Gender Lines Blurred: What We Learned from Paris Fashion Week
Gender Lines Blurred: What We Learned from Paris Fashion Week
We have had men in dresses aplenty before on the Paris catwalk but never has the male wardrobe itself been so comprehensively feminised.

As Paris men's fashion week comes to an end Sunday we look at four things we learned from a packed and at times emotional six days.

- Men don't have to be men -

The pressure is off, boys.

Dress like you did when you were a kid raiding your mother's wardrobe. That seems to be the big message from a fashion week where the gender lines have never been more blurred.

We have had men in dresses aplenty before on the Paris catwalk but never has the male wardrobe itself been so comprehensively feminised. Blur's "Girls & Boys" could have been the soundtrack for a week where genderless meant men borrowing all the best bits from the girls to sex up suits, shirts and trousers.

Margiela's John Galliano said the time had come to "liberate" men from their sartorial shackles. For him that meant silks and satins, daring to be "louche" by going shirtless under a suit, and most of all wearing clothes cut on the bias -- the technique he has used for years to make his clothes for women so fluid and sensual.

"Gender doesn't matter any more -- it's 2018," Kim Jones told AFP before his triumphant debut at Dior Homme where he showed a transparent organza and tulle shirt embroidered with tiny, delicate white feathers.

Flowers and floral toile de Jouy blossomed out of a long run of other pieces, "but it is still menswear," he insisted.

Loewe used not a little humour to herald fashion's rebirthing of man, opening its presentation with a naked young man sitting on a chair sauvely fingering his trumpet.

- Pink power -

Naturally in such circumstances, pink -- once the "boy's colour" before it was supplanted by butch blue in the 1940s -- was in full blush. From Dior's pale pink double breasted suits and trench coats to Thom Browne's Vichy check and bubblegum pink lobstar coats and the old rose of timeless Hermes, the colour threw its puff powder hue everywhere.

Vuitton's Jones said it was time to bury the old wussy prejudices. "In LA kids in the street wear pink all the time. So it's not, 'Oh it's pink, I won't wear it', anymore," he added.

Fellow Briton Paul Smith agreed, sending out borderline violet DB jackets Sunday, while Lanvin also flirted with floral and silky pinks.

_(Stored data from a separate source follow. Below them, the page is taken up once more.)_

Surrogate-model predictions

Calculations on Sc on C's site next to Zn on C's site in 4H-SiC with ML-estimated HSE06 (remark: shallow levels aren't counted) yield a thermodynamic charge transition level (+2/+1) from the valence band of 0.35 eV.

Calculations on Mn on Al's site next to interstitial N in wurtzite AlN [P63mc] with surrogate HSE06 (remark: shallow levels aren't counted) yield a -2/-4 charge-state transition energy above the VBM of 5.47 eV.

Calculations on the first-neighbour pair formed by Te on the Si sublattice and an interstitial Mn atom in silicon with estimated HSE06 (remark: shallow levels aren't counted) yield a thermodynamic charge transition level (+2/+1) from the valence band of 0.3 eV.

With ML-predicted HSE06, we obtain for one S atom in place of a host O atom immediately neighbouring Li on the Hf sublattice in ferroelectric orthorhombic HfO2 (remark: shallow levels aren't counted) a transition level above valence band (+1/-1) of 2.53 eV.

With estimated HSE06, we obtain for one Mg atom in place of a host Ga atom and W at a site normally held by In side by side in InGaZnO4 [P2/m] (an ordered alloy) (remark: shallow levels aren't counted) a ε(+2/+1) − E_V of 2.33 eV.

With surrogate HSE06, we obtain for the first-neighbour pair formed by substitutional As on the Zn site and N on the Te sublattice in zinc-blende ZnTe (remark: shallow levels aren't counted) a transition level above valence band (0/-2) of 1.56 eV.

Calculations on a nearest-neighbor pair of a hydrogen interstitial and sodium on the aluminum site in α-Al2O3 with estimated HSE06 (remark: shallow levels aren't counted) yield a +1/0 level relative to the VBM of 0.89 eV.

With ML-HSE06, we obtain for a complex of a Be atom occupying a Mo site and Mg on the Mo site in 2H-MoS2 (remark: shallow levels aren't counted) a E(0/-1) − E_VBM of 0.35 eV.

Calculations on the 1NN complex of one H atom in an interstitial position with the Nb-on-B substitution in bulk hexagonal BN with surrogate HSE06 (remark: shallow levels aren't counted) yield a ε(+1/0) − E_V of 3.15 eV.

Calculations on substitutional In on the Cu sublattice beside Ga substituting for Cu in cuprite (Cu2O) with surrogate HSE06 (remark: shallow levels aren't counted) yield a location of ε(+2/+1) above the valence band edge of 0.8 eV.

Calculations on Ga substituting for Zr directly beside substitutional Be on the Zr site in Hf0.5Zr0.5O2 in hafnia's polar orthorhombic form, with Hf and Zr in alternate (001) planes with ML-estimated HSE06 (remark: shallow levels aren't counted) yield a transition level above valence band (-3/-5) of 5.49 eV.

With ML-estimated HSE06, we obtain for interstitial O beside Ba replacing an In atom in bixbyite In2O3 (remark: shallow levels aren't counted) a 0/-1 charge-state transition energy above the VBM of 1.58 eV.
Calculated results with some random noise added

approximate HSE predicts that the tantalum-hydrogen pair (Ta_Hf–H_i) in hafnium oxide (HfO2) (Pca21, no. 29) has a binding energy (positive if they attract) (Ta_Hf(+1) + H_i(+1) → Ta_Hf–H_i(+2)) of -0.05 eV.

approximate HSE gives Sc on Zr's site next to Sc on Zr's site in monoclinic ZrO2 (P21/c) a binding energy (positive if they attract) (Sc_Zr(-1) + Sc_Zr(-1) → Sc_Zr–Sc_Zr(-2)) of -0.12 eV.

approximate HSE predicts that the calcium-calcium pair (Ca_Al–Ca_Al) in aluminum nitride (AlN) has a binding energy (positive if they attract) (Ca_Al(0) + Ca_Al(+1) → Ca_Al–Ca_Al(+1)) of 0.4 eV.

approximate HSE predicts that an oxygen–silicon divacancy (V_O–V_Si) in alpha-quartz silica has a transition level below conduction band (0/-1) of 4.14 eV.

approximate r²SCAN gives Cl_i diffusion in α-quartz germanium dioxide (singly positive) a migration barrier (along [0 0 1]) of 1.34 eV.

approximate HSE gives the lithium-vacancy pair (Li_Zn–V_Zn) in zinc selenide (ZnSe) (remark: Li_Zn–v_Zn can rearrange into a lower defect; the host may rearrange around v_Zn(+1)) a binding energy (positive if they attract) (Fermi level at the valence band's top) of 0.76 eV.

approximate r²SCAN gives carbon-vacancy-assisted migration of carbon-site oxygen in 4H-silicon carbide (doubly positive) a migration barrier (within the (0 0 1) plane) of 4.28 eV.

approximate HSE gives the scandium-titanium pair (Sc_Mg–Ti_Mg) in magnesium oxide (MgO) a binding energy (positive if they attract) (Sc_Mg(+1) + Ti_Mg(+1) → Sc_Mg–Ti_Mg(+2)) of -0.13 eV.

approximate HSE gives the manganese-vacancy pair (Mn_Ga–V_Ga) in gallium nitride (GaN) a binding energy (positive if they attract) (Mn_Ga(+1) + v_Ga(0) → Mn_Ga–v_Ga(+1)) of 0.6 eV.

approximate HSE predicts that Mg on Ti's site next to Nb on Ti's site in rutile TiO2 (P42/mnm) (remark: sensitive to the host's soft mode; the host may rearrange around Mg_Ti–Nb_Ti(+1)) has a binding energy (positive if they attract) (Mg_Ti(0) + Nb_Ti(+1) → Mg_Ti–Nb_Ti(+1)) of -0.21 eV.

approximate HSE gives Zn on Ga's site next to a vacancy of Ga in zinc-blende GaAs (F-43m) (remark: Zn_Ga–v_Ga can rearrange into a lower defect; v_Ga can rearrange into a lower defect) a binding energy (positive if they attract) (Zn_Ga(-1) + v_Ga(-2) → Zn_Ga–v_Ga(-3)) of -0.34 eV.

approximate HSE predicts that the gold-boron pair (Au_Si–B_Si) in silicon (Si) has a binding energy (positive if they attract) (Au_Si(+1) + B_Si(-1) → Au_Si–B_Si(0)) of -0.04 eV.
Read every value below as a machine-learned estimate of what the stated method would give, not as a calculation or measurement. Some random noise has been added.

Estimated HSE06 association energy (energy released on pairing, with all species neutral) for a pair of adjacent defects in diamond comprising the Cd-on-C substitution and the Ru_C substitutional defect: 0.0 eV.
Density functional theory with estimated r2SCAN puts the dopant segregation energy (best interface site relative to the semiconductor interior, negative if the interface is preferred) for interstitial Mo at the SiGe(001) face beneath a layer of ScSi (remark: an idealized interface) at about -2.6 eV.
In this work, the binding energy (energy released when two neutral defects form a neutral pair) for Re occupying one Ge site next to the Al_i defect in SiGe at the estimated HSE06 level is 2.5 eV.
Our estimated HSE06 estimate of the defect-defect binding energy for the nearest-neighbour pair of the C_i defect and interstitial S in rutile GeO2 (remark: all defects neutral) is 1.74 eV.
The relaxed film-substrate work of separation for the Pt(111)/SiO2(101) (α-cristobalite structure) boundary decorated with 7.3 atoms of C per square nanometre (remark: this method failed a lab check: a work of adhesion's change between two substrates), according to estimated r2SCAN+rVV10, is about 0.5 J/m2.
Entry for Mg on a host lattice site in the interfacial region of W/Ge(111) (remark: an idealized interface): estimated r2SCAN segregation energy = about -2.2 eV.
Turning to the complex formed when one Li atom in an interstitial position joins a vacancy with four Zn on neighbouring lattice sites in Ge (remark: all defects neutral), the estimated HSE06 interstitial-to-cluster binding energy amounts to 1.2 eV.
Within the estimated r2SCAN approximation, the segregation energy (final minus initial energy as the dopant leaves the semiconductor interior for the best interface site) for an interstitial F atom located at the Si(110)/VGe2 boundary (remark: an idealized interface) takes the value about -0.70 eV.

Surrogate-model predictions

estimated HSE06 gives a single Li atom replacing Hf with Lu substituting for Hf as its nearest neighbour in monoclinic HfO2 (P21/c) a stabilization energy of the pair in Li_Hf(-3) + Lu_Hf(-1) → Li_Hf–Lu_Hf(-4) of -0.5 eV.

Purist, restrained Valentino even used it for its logo while Raf Simons celebrated its gender-bending New Romantic glamour in fuschia satin coats and scarves.

- Even rappers can cry -

"Witnessed black history" Rihanna told her 63.5 million Instagram followers after watching Virgil Abloh make his debut at Louis Vuitton on Thursday, a black man at last at the head of the world's biggest luxury brand. "Proud of you bro," she added under a picture of the pair hugging.

But she could equally have been talking about the long, lingering embrace and the tears Abloh and his friend and mentor Kanye West shed after his show in the Palais Royal.

More than the clothes, their celebrity psychodrama defined fashion week on social media.

The rapper had always wanted to design for a big Paris fashion house but it was Abloh his protege who got there first. Cue wounded pride and a long hurt silence from the Ye. The sight of them moving on so dramatically -- and so publicly -- had many a lip trembling. It also brought West's wife Kim Kardashian back to Paris, reportedly from the first time since she was tied up and robbed in 2016.

- Street becomes boulevard -

The star power of Paris shows used to be judged by the number of Hollywood stars on the front row. With streetwear now a fixture of almost every collection, it's rappers that labels are now vying to court.

Apart from Kanye West -- who has his own Yeezy line of clothes and Adidis trainers -- Kid Cudi, Playboi Carti and Steve Lacy were spotted rubbing shoulders at shows. ASAP Rocky appeared to be ever present, checking out and modelling Dior, Vuitton, Raf Simons and Rick Owens, whose whole show turned on another rapper, Tommy Cash.

Its soundtrack was an instrumental version of the wacky post-Soviet Estonian star's hit "Pussy Money Weed", and Cash walked the runaway as a model in one of Owens' key looks.